I easily get buzzes when i test a soft reed especially after some playing time. I normally use Vandy 4s on various tips - the more open the softer, but normally do not go below 3.5 for my own instruments - otherwise the tonal qualities are thinner and can get a reed buzz.

i get the same situation on sax. I normally use a 4+ on an 8 tip. I get a nice full tone, etc. If i use softer reeds, say a 2.5 hemke, they tend to get soft after a while (from being water logged) and tonal qualites are thinner and can get some buzzing out of it.

also the mpc may also provide a bit of a buzz dependent upon the baffle and everything else.

I have a sax Couf J hard rubber mpc which has a big step baffle but a large throat.

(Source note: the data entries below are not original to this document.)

Formula	Space group	Case	Theory	Calculated band gap [eV]
Rh3Al	Pm-3m	on the lattice of Rh3Ga	HSE06	0.00
SrPtGa2Si	I4mm, No. 107	keeping the SrPtAl2Si lattice	HISS	0.00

Task: estimate the r²SCAN result for the point defect Cd_Ag in monoclinic Ag2 S1 Se2 Sn1 [Cm] (1 in 12).
Answer: lattice parameter a 7.348 Å, b-axis lattice constant 12.59 Å, cell length c 6.960 Å, average distance from the dopant site to its 4 nearest neighbors 2.649 Å and ΔV_atom/V_atom 0.842 %

Task: estimate the r²SCAN result for RhCoP [P4/nmm].
Answer: average volume per atom 11.8 Å³/atom

Q: What does r2SCAN+D3(BJ)-ATM give for rhombohedral F6 Fr1 Ru1 [R-3m]?
A: The maximum spin magnetic moment on a single atom is 1.839 Bohr magnetons.

Task: estimate the HSE06 result for Sr2PdNiAs4 [Pm].
Answer: near-Fermi-level density of states (DOS, window half-width ≈ 0.4 eV) 0.282 states/eV per atom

Simulation summary

A (110)-oriented surface of tetragonal SrC2 (space group I4/mmm) (8.7 Å thick) was studied in HSE06@PBE, where its calculated Eg equals 3.0 eV.
A (001)-oriented slab of FeMoSi2 (thickness: approx. 9 Å, indexing: ordered cell, substitution: Cr for outermost Mo) was studied in DFT (PBEsol), where its calculated Eg equals 0.0 eV.
Within r²SCAN+rVV10, a two-dimensional (2D) nanosheet of PbO-type FeTe (3 layers thick) is found to have a calculated Eg of 0.0 eV.
A sheet of PbBr2 (space group P63mc) (2 layers) was studied in r²SCAN+rVV10, where its calculated Eg equals 3.1 eV. In experiments on bulk PbBr2 (Pnma), the band gap is 4.1 eV (8 K, two-photon excitation spectroscopy).
BiSbScFeO6 (space group R3) was studied in HSE06 hybrid DFT, where its calculated Eg equals 3.0 eV.
CaZn2As2 (space group P-3m1) was studied in r²SCAN+rVV10, where its calculated Eg equals 0.8 eV.
A (010)-oriented surface of β-TaNO (space group P21/c) (10.1 Å thick) was studied in DFT (PBE), where its calculated Eg equals 0.7 eV. In experiments on bulk TaNO (P21/c), the band gap is 2.5 eV (approximate value).
The (110) surface of MnP-type NiSi (space group Pnma) (8.4 Å film) was studied in vdW-DF2, where its calculated Eg equals 0.0 eV. As measured, bulk NiSi (Pnma) has a band gap of 0 eV (a metal, no gap).
Within DFT (PBE), a (11-20)-oriented surface of Mg2PCl (space group P-6m2) (6.7 Å thick) is found to have a calculated Eg of 1.6 eV.
ordered Ba0.5Sr0.5HfO3 (space group Fm-3m) was studied in B3LYP, where its calculated Eg equals 5.6 eV.
Within r²SCAN+rVV10, a two-dimensional (2D) nanosheet of SnHfO3 (space group R-3) (2 layers thick) is found to have a calculated Eg of 2.8 eV.
AlTaO4 (space group I41md) was studied in HSE06@PBE, where its calculated Eg equals 4.6 eV.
- CrTi2N3 [P4/nmm]: r2SCAN shear modulus G 193 GPa, Young's modulus 472 GPa
- SrTh5Sb3 [Pm]: r²SCAN+rVV10 shear modulus G 27 GPa, Young's modulus 72 GPa
- CaFe3O(PO4)3 [P2_1/m]: r²SCAN+U shear modulus G 49 GPa, Young's modulus 126 GPa
- SrCa3Se2S2 [I4/mmm]: r²SCAN+rVV10 shear modulus G 38 GPa, Young's modulus 93 GPa
- NbO2Br [Pnma]: r²SCAN+D4 shear modulus G 22 GPa, Young's modulus 55 GPa
- Ir6Pt2B8I [C2/m]: r2SCAN shear modulus G 33 GPa, Young's modulus 81 GPa
- Cu27Se16 [Pmm2]: r2SCAN shear modulus G 21 GPa, Young's modulus 59 GPa
- Zn2OH(OH) [Cmc21]: r2SCAN shear modulus G 15 GPa, Young's modulus 40 GPa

HSE06 predicts that Ni2AlSi (Fm-3m) has a min. optical phonon freq. at Γ (imag. as negative) of 153.3 cm-1. r²SCAN predicts that hexagonal YSi2 (+3.6% uniaxial strain along [1-100], other dimensions held) has a min. optical phonon freq. at Γ (imag. as negative) of 141.7 cm-1. HSE06 gives BiMoN3 (#63) a min. optical phonon freq. at Γ (imag. as negative) of -36.80 cm-1. r²SCAN predicts that KBrF6 (#148) (on the lattice of KClF6) has a min. optical phonon freq. at Γ (imag. as negative) of 85.46 cm-1, a direction-averaged optical dielectric constant of 2.501, an orientationally averaged refractive index in the long-wavelength limit of 1.582 and a refractive index difference ne − no of 0.036. HSE06+D3 predicts that HfZrS4 (#10) has a min. optical phonon freq. at Γ (imag. as negative) of 14.79 cm-1. PBEsol gives Y3NiLi2Al3 (#189) a min. optical phonon freq. at Γ (imag. as negative) of 109.0 cm-1. r²SCAN gives AlBAs2 (#160) (-3% uniaxial strain along [1-100], other dimensions held) a min. optical phonon freq. at Γ (imag. as negative) of 92.48 cm-1. r²SCAN gives LaGaIn2O6 (R-3) a min. optical phonon freq. at Γ (imag. as negative) of 101.3 cm-1, a direction-averaged optical dielectric constant of 3.869, an orientationally averaged refractive index in the long-wavelength limit of 1.967 and a refractive index difference ne − no of -0.044.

Computed values

compound; space group; functional; result; measured
tetragonal thallium(I) fluoride (TlF); P4_2/m; r²SCAN+rVV10; formation energy -1.9 eV/atom; TlF (α): formation enthalpy -77.8 kcal/mol, or -1.69 eV/atom (298 K)
InAl3P4; R3m; r²SCAN+rVV10; "density 3.07 g/cm³; energy above competing phases 23 meV/atom; cohesive energy 4.12 eV/atom"; -
Pd2ICl3; P1; r²SCAN+rVV10; electron effective mass 0.60 m_e; -
cubic RbWO3; Pm-3m; DFT-r2SCAN; formation energy -2.2 eV/atom; -
trigonal LiCd2Br2Cl3; P3m1; DFT-r2SCAN; electronic permittivity by r2SCAN 3.26; -
tetragonal PaGeSb; P4/nmm; DFT-r2SCAN; magnetic moment 0.0 μB/atom; -
orthorhombic RbKS; Pnma; DFT (LDA); "depth of absorption at 30.4 nm by TDDFT 58.8 nm; depth of absorption at 58.4 nm by TDDFT 11.5 nm; reflectance at 30.4 nm by TDDFT 0.57 %; reflectance at 58.4 nm by TDDFT 4.2 %; depth of absorption at 30.4 nm over that at 58.4 nm 5.1"; -
orthorhombic BiI2Br; Immm; r²SCAN+D4; "density-of-states mass of the electrons 1.19 mₑ; electrons' least distance to the next band, among the states near their edge 2.07 eV; electron mass in the lightest direction 0.07 mₑ; electrons' distance to the next band at their edge 2.26 eV; density-of-states mass of the holes 2.73 mₑ; holes' least distance to the next band, among the states near their edge 0.18 eV"; -
orthorhombic PbCuScS3; Cmcm; an optimally tuned hybrid (PBE-based, with a spin-orbit correction); theoretical excess of the least direct gap over the band gap, by the optimally tuned hybrid 0.50 eV; -
Sr2Ca2Hg; I4/mmm; DFT-r2SCAN; ratio of the second-greatest to the greatest of the three principal plasma energies 0.87; -
cubic LuPd2Sn; Fm-3m; DFT-r2SCAN; "width of the hyperbolic range of photon energy 0.00 eV; chroma C* 26; lightness L* 81; redness a* -7; yellowness b* 25; least plasma energy over polarisations 4.89 eV"; -
orthorhombic KTaSiO5; Pba2; DFT-r2SCAN; "density 5.05 g/cm³; energy above competing phases 17 meV/atom; cohesive energy 6.43 eV/atom"; -
NaBaLaCl6; P3; r²SCAN+rVV10; magnetic moment 0.0 μB/atom; -
orthorhombic Na5MgSnSb; Pmmn; r²SCAN+rVV10; volume 28 Å³/atom; -
orthorhombic CuAl2SbSe2; Cmc2_1; DFT-HSE06; theoretical least direct gap 1.25 eV; -
orthorhombic LiMn2CuAs2; Ibam; DFT-r2SCAN; volume 17 Å³/atom; -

PBEsol ΔSCF on r²SCAN+rVV10 geometries predicts that a surface Ru atom (bonded to H and 9 Ru; 1.2 Å below the adsorbate-free surface's top heavy atom; one of 2 alike) beside reacted SiH4 (split into SiH2 (on Ru) and 2 × H (on Ru)) on Ru(0001), with a quarter layer of O in hcp hollows (2×2) (coverage 0.99 per nm²) (remark: its lab check passed, but had no case like this; other products may be lower) has a core-level Ru 3d5/2 binding energy (from the Fermi level, calibrated to one measured line) of 279.54 eV and a core-level Ru 3d5/2 binding-energy shift (relative to the substrate's own line) of -0.45 eV.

{"formula": "Cs2HfS3", "sg": "Cmcm", "xc": "DFT-r2SCAN", "mean atomic volume [A^3/atom]": 33.7}
{"formula": "MgTe2O5", "sg": "Pbcn, orthorhombic", "xc": "r2SCAN+rVV10", "mean atomic volume [A^3/atom]": 14.3, "expt.": "volume 14.44 Å³/atom (295 K, diffraction)"}
{"formula": "spinel MgRh2O4", "xc": "DFT-r2SCAN", "mean atomic volume [A^3/atom]": 11.2, "expt.": "volume 11.08 Å³/atom (diffraction)"}
{"formula": "Ni4Ir3", "sg": "I4/mmm, tetragonal", "xc": "DFT-r2SCAN", "mean atomic volume [A^3/atom]": 12.3}
{"formula": "SrZrSe3", "sg": "Pnma, orthorhombic", "xc": "DFT-r2SCAN", "mean atomic volume [A^3/atom]": 26.2}
{"formula": "SmNiO3", "sg": "Pnma, orthorhombic", "xc": "DFT-r2SCAN", "mean atomic volume [A^3/atom]": 10.8, "expt.": "volume 10.96 Å³/atom (diffraction)"}
{"formula": "NaFe3O5", "sg": "Pnnm, orthorhombic", "xc": "r2SCAN+U", "mean atomic volume [A^3/atom]": 10.8}
{"formula": "orthorhombic BaZn2As2", "xc": "r2SCAN+rVV10", "mean atomic volume [A^3/atom]": 22.8, "expt.": "volume 23.19 Å³/atom (diffraction)"}
{"formula": "Ag2BeGeSe4", "sg": "I-4, tetragonal", "xc": "DFT-r2SCAN", "mean atomic volume [A^3/atom]": 23.0}
{"formula": "Li3SrPd", "sg": "I4mm, tetragonal", "xc": "DFT-r2SCAN", "mean atomic volume [A^3/atom]": 23.6}
{"formula": "Mn8Ge", "sg": "Fmmm, orthorhombic", "xc": "DFT-r2SCAN", "mean atomic volume [A^3/atom]": 14.8}
{"formula": "MgBeSe2", "sg": "I-42d", "xc": "r2SCAN+rVV10", "mean atomic volume [A^3/atom]": 21.1}
{"formula": "rhombohedral BiAlO3", "sg": "R3c", "xc": "DFT-r2SCAN", "mean atomic volume [A^3/atom]": 11.1}
{"formula": "Cu2Sn", "sg": "P63/mmc", "xc": "DFT-r2SCAN", "mean atomic volume [A^3/atom]": 15.6}
{"formula": "Ti2Cr3Pt3", "sg": "Pmmm, orthorhombic", "xc": "DFT-r2SCAN", "mean atomic volume [A^3/atom]": 14.8}
{"formula": "Ga2GeSe", "sg": "I-42d, tetragonal", "xc": "DFT-r2SCAN", "mean atomic volume [A^3/atom]": 23.7}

We ran DFT-r2SCAN on ThOTe in P4/nmm and found that its VB1–VB2 splitting is 0.00 eV.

{"formula": "TiAgAl2", "sg": "P4/mmm, #123", "xc": "PET-OMAD-S (machine-learned potential)", "E_form [eV atom⁻¹]": -0.32}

DFT results

Calculations on Sc4ZnGa intermetallic (P4mm, no. 99) with r²SCAN yield a ρ of 4.07 g cm⁻³, a signed distance to the hull of all other phases (positive above) of 116 meV/atom, a cohesive energy Ec of 3.69 eV atom⁻¹ and a DOS at EF of 0.61 per eV per atom. Calculations on antifluorite Be2B (Fm-3m) with r²SCAN yield a ρ of 2.01 g cm⁻³, a signed distance to the hull of all other phases (positive above) of 106 meV/atom, a cohesive energy Ec of 4.54 eV atom⁻¹ and a DOS at EF of 0.24 per eV per atom. In experiments on it, the density is 1.89 g/cm³ (theoretical density). With r²SCAN+rVV10, we obtain for anhydrous lithium hydroxide (Imm2, no. 44) a ρ of 1.88 g cm⁻³, a signed distance to the hull of all other phases (positive above) of 102 meV/atom and a cohesive energy Ec of 3.83 eV atom⁻¹. Experiment gives LiOH (P4/nmm) a density of 1.45 g/cm³ (298 K) and a cohesive energy of 263.68 kcal/mol (single crystal, 0 K). With r²SCAN, we obtain for the sodium thallium sulfide NaTlS2 (R-3m, no. 166) a ρ of 5.44 g cm⁻³, a signed distance to the hull of all other phases (positive above) of 6 meV/atom and a cohesive energy Ec of 2.95 eV atom⁻¹. With r²SCAN, we obtain for beta-NaCaAlF6 a ρ of 2.92 g cm⁻³, a signed distance to the hull of all other phases (positive above) of -1 meV/atom and a cohesive energy Ec of 5.16 eV atom⁻¹. Calculations on HfSnS3 (Pnma) with r²SCAN yield a ρ of 5.29 g cm⁻³, a signed distance to the hull of all other phases (positive above) of -15 meV/atom and a cohesive energy Ec of 4.99 eV atom⁻¹. In experiments on HfSnS3 (Pnma), the density is 5.578 g/cm³ (orthorhombic, calculated from X-ray cell). Calculations on the bismuth aluminum oxide BiAlO4 (I41md, no. 109) with r²SCAN yield a ρ of 7.39 g cm⁻³, a signed distance to the hull of all other phases (positive above) of 97 meV/atom and a cohesive energy Ec of 4.72 eV atom⁻¹. With r²SCAN+U, we obtain for the manganese iron chloride Mn2FeCl6 (Pbcn, no. 60) a ρ of 3.21 g cm⁻³ and a signed distance to the hull of all other phases (positive above) of 23 meV/atom. Calculations on Gd7O3N5 (R3m, no. 160) with PBE yield a ρ of 8.35 g cm⁻³ and a cohesive energy Ec of 6.14 eV atom⁻¹. With r²SCAN, we obtain for CsCd2 intermetallic (I4/mmm, no. 139) a ρ of 4.96 g cm⁻³, a cohesive energy Ec of 0.98 eV atom⁻¹ and a DOS at EF of 0.188 per eV per atom. Calculations on nickel manganite (Imma, no. 74) with r²SCAN+U yield a ρ of 5.21 g cm⁻³ and a signed distance to the hull of all other phases (positive above) of 17 meV/atom. Calculations on the praseodymium copper antimonide PrCuSb2 (P4/nmm, no. 129) with r²SCAN+rVV10 yield a ρ of 7.70 g cm⁻³ and a DOS at EF of 0.287 per eV per atom. With r²SCAN+U, we obtain for the barium uranium zirconium oxide Ba2U2ZrO10 (I4/mmm, no. 139) (non-spin-polarized) a ρ of 7.51 g cm⁻³. Calculations on the praseodymium manganese oxide Pr2Mn2O7 (Fd-3m, no. 227) with r²SCAN+U yield a ρ of 6.24 g cm⁻³ and a signed distance to the hull of all other phases (positive above) of 41 meV/atom. Calculations on orthorhombic SrTcO3 with r²SCAN yield a ρ of 6.27 g cm⁻³ and a cohesive energy Ec of 5.74 eV atom⁻¹. Calculations on Mg4P2Te (R-3m, no. 166) with r²SCAN+rVV10 yield a ρ of 2.67 g cm⁻³ and a cohesive energy Ec of 3.11 eV atom⁻¹.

Calculated properties

AlN, N-on-Al antisite, charge -2, spin 1, about Cs symmetry, nucleus: N with 1 N at 1.33 Å, part of the defect and with the most spin by PBEsol on HSE06 geometries -> ¹⁴N isotropic hyperfine coupling constant 19.7 MHz, ¹⁴N anisotropic hyperfine constant b (A∥ = a + 2b) -17.0 MHz, ¹⁴N quadrupole coupling constant e²qQ/h 0.87 MHz, site spin magnetisation (Voronoi-cell integration) 1.231 electrons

This provides a nice dark sound with fantastic projection w/o the edge. But then i changed the tip baffle a bit to get a little edge to the tone.

on sax i have something like 8 primary mpcs - all with various tonal qualities. It takes time to understand the basic qualities such as above posts have pointed out. But then, sometimes, they all just kinda sound the same to me - but in small ensembles they hear the differences. - the crowd may not ....

with clarinet the tonal quality difference becomes more subtle and most ppl first look towards how "centered" of a tone they are looking for - and that seems to have more correlation towards the throat shape and diameter.